ConnsHeap deltaPer-conn heapGoroutines
1,0007.84 MiB8.02 KiB1.00 / conn
8,45467 MiB8.02 KiB1.00 / conn

Reproduce locally:

cd ~/work/hanzo/gateway
go test -mod=mod -run=TestConnMemory -v -conn-count=10000

Source: ~/work/hanzo/gateway/conn_memory_test.go.

Replica capacity math

Linear scale-out math from the per-conn budget:

Concurrent connsHeapPod RAM (with headroom)
10,00080 MiB256 MiB
100,000800 MiB1 GiB
1,000,0008 GiB10 replicas × 1 GiB

The operational target is 100k concurrent client connections per replica at a 1 GiB pod ceiling. Ten replicas → one million concurrent client connections.

The cliff above 100k/replica is OS-side (fasthttp's listener queue, ulimit, kernel ephemeral port range), not Go-side. Cap Concurrency: 100_000 on zip.Config to keep replicas inside the budget.

Build discipline

The gateway is built with GOEXPERIMENT=jsonv2 in its production Dockerfile. This routes every JSON marshal/unmarshal at the edge through encoding/json/v2, yielding the verified −12% time / −23% allocs win on the edge POST roundtrip (see HIP-0106 §3.3 and docs/SCALE_STANDARD.md).

Source: ~/work/hanzo/gateway/Dockerfile.

Tuning knobs

The gateway exposes the fasthttp-side knobs ops needs to cap per-replica capacity. Surface via zip.Config:

zip.New(zip.Config{
    Logger:          luxlog.NewLogger("gateway"),
    Concurrency:     100_000, // hard cap on concurrent conns
    ReadBufferSize:  4 << 10, // 4 KiB per conn
    WriteBufferSize: 4 << 10, // 4 KiB per conn
    BodyLimit:       4 << 20, // 4 MiB body
})

Defaults are the fasthttp defaults — they hit the 8 KiB/conn budget out of the box.

Non-goals

  • Per-route HTTP routing at the gateway. The cloud binary's router owns per-route dispatch; the gateway only knows base vs cloud.
  • Rate limiting policy. That belongs in the cloud subsystem next to where the cost is paid (e.g. ai subsystem rate-limits tokens, not connections).
  • Authorization beyond X-User-IsAdmin minting. Per-route policy decisions live in the cloud subsystem (typically in commerce/middleware/iammiddleware over the gateway-minted X-User-Permissions bit-field).
  • TLS termination. The cluster's ingress controller terminates TLS. The gateway speaks plaintext HTTP inside the cluster.

Migration

The gateway repo ~/work/hanzo/gateway/ already houses:

  • cmd/gateway/main.go — the edge process entrypoint (this HIP).
  • build_app.go — the BuildApp(deps) zip wiring.
  • zap_wire.go — the Forward / Push envelopes.
  • auth_middleware.go — JWT validation + identity-header mint.
  • conn_memory_test.go — the per-conn budget regression test.

Phase 1 (already in flight on feat/hip-0110-gateway-edge-process): ship the cmd/gateway binary alongside the existing KrakenD config.

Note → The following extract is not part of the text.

At the r²SCAN level, PdCuGa2 (space group Fm-3m) shows an electronic density of states near the Fermi level (within about 0.2 eV) of 0.201 states/eV per atom, an avg. Fermi velocity vF of 12.39 10⁵ m/s, a direction-averaged Drude plasma frequency of 7.656 eV and a ρ0λ averaged over transport directions of 10.64 10⁻¹⁶ Ω m².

Route a small percentage of traffic via the new gateway.

Phase 2: route 100% of traffic via the new gateway. Decommission KrakenD. Retire the KrakenD config in configs/.

Phase 3: when HIP-0106's cloud binary ships, the gateway subsystem imports as hanzoai/gateway and is mounted in-process. The cmd/gateway binary stays as a standalone variant for split-deploy scenarios.

Open questions

  1. h2 termination. fasthttp does not support h2. When a client negotiates h2, the ingress controller must downgrade or we serve h2 in front of fasthttp via Caddy. Pick one for the production rollout.
  2. WebSocket per-conn budget. The 8 KiB number is HTTP/1.1 long-hold. wsx adds a small upgrader; expected delta is small but unmeasured. Add a TestConnMemory_WS once wsx ships the production interface.
  3. TLS-terminated per-conn budget. When the gateway terminates TLS in-process (vs behind ingress TLS-passthrough), per-conn budget grows by the crypto/tls connState size. Measure and document alongside the plaintext number.

References

  • HIP-0026 — IAM (JWT validation, identity headers)
  • HIP-0044 — API Gateway Standard
  • HIP-0106 — Unified Hanzo Cloud Binary (the gateway forwards to cloud)
  • ~/work/hanzo/hips/docs/SCALE_STANDARD.md — the per-conn and JSON build discipline this HIP cites.
  • ~/work/hanzo/gateway/ — reference implementation.